How to complete this task - The answer must be a single number: the count of lines in the data below that hold the word "tetragonal".

Dataset entries
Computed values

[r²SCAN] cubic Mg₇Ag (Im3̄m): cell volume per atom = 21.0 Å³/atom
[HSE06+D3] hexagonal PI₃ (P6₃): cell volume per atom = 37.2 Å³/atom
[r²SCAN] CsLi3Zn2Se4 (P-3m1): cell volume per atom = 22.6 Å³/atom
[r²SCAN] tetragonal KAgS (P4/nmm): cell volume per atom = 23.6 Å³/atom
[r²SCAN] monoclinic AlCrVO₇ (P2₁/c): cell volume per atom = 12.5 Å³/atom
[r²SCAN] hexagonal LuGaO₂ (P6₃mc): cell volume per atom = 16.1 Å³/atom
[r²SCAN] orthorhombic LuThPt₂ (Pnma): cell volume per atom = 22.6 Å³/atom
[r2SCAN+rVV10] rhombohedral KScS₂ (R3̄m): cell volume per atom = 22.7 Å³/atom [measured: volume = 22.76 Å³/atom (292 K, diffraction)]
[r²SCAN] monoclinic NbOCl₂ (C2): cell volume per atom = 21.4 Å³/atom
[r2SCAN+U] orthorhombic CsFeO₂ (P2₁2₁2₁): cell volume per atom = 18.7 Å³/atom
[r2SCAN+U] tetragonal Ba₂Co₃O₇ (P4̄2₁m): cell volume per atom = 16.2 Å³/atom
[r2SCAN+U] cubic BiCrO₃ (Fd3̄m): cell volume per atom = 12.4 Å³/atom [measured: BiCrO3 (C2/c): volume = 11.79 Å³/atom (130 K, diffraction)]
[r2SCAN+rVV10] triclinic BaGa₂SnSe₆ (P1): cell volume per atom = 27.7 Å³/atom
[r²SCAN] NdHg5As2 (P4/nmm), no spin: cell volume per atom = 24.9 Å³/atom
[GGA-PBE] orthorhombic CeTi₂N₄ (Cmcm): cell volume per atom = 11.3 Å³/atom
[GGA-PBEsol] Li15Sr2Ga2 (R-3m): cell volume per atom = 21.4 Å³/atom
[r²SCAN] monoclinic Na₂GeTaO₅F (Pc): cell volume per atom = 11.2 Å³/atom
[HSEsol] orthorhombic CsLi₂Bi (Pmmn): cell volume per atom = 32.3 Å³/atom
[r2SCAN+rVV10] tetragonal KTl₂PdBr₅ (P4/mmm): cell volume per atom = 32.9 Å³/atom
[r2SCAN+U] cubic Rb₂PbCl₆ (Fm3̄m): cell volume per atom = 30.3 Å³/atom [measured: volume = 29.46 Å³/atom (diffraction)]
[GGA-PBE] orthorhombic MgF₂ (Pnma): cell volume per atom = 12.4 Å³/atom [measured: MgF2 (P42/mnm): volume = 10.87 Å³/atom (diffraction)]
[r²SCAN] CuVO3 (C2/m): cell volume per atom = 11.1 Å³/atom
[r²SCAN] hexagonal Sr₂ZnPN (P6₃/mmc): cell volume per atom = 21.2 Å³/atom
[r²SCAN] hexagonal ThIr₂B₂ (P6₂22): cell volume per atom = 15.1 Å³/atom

Your response - 3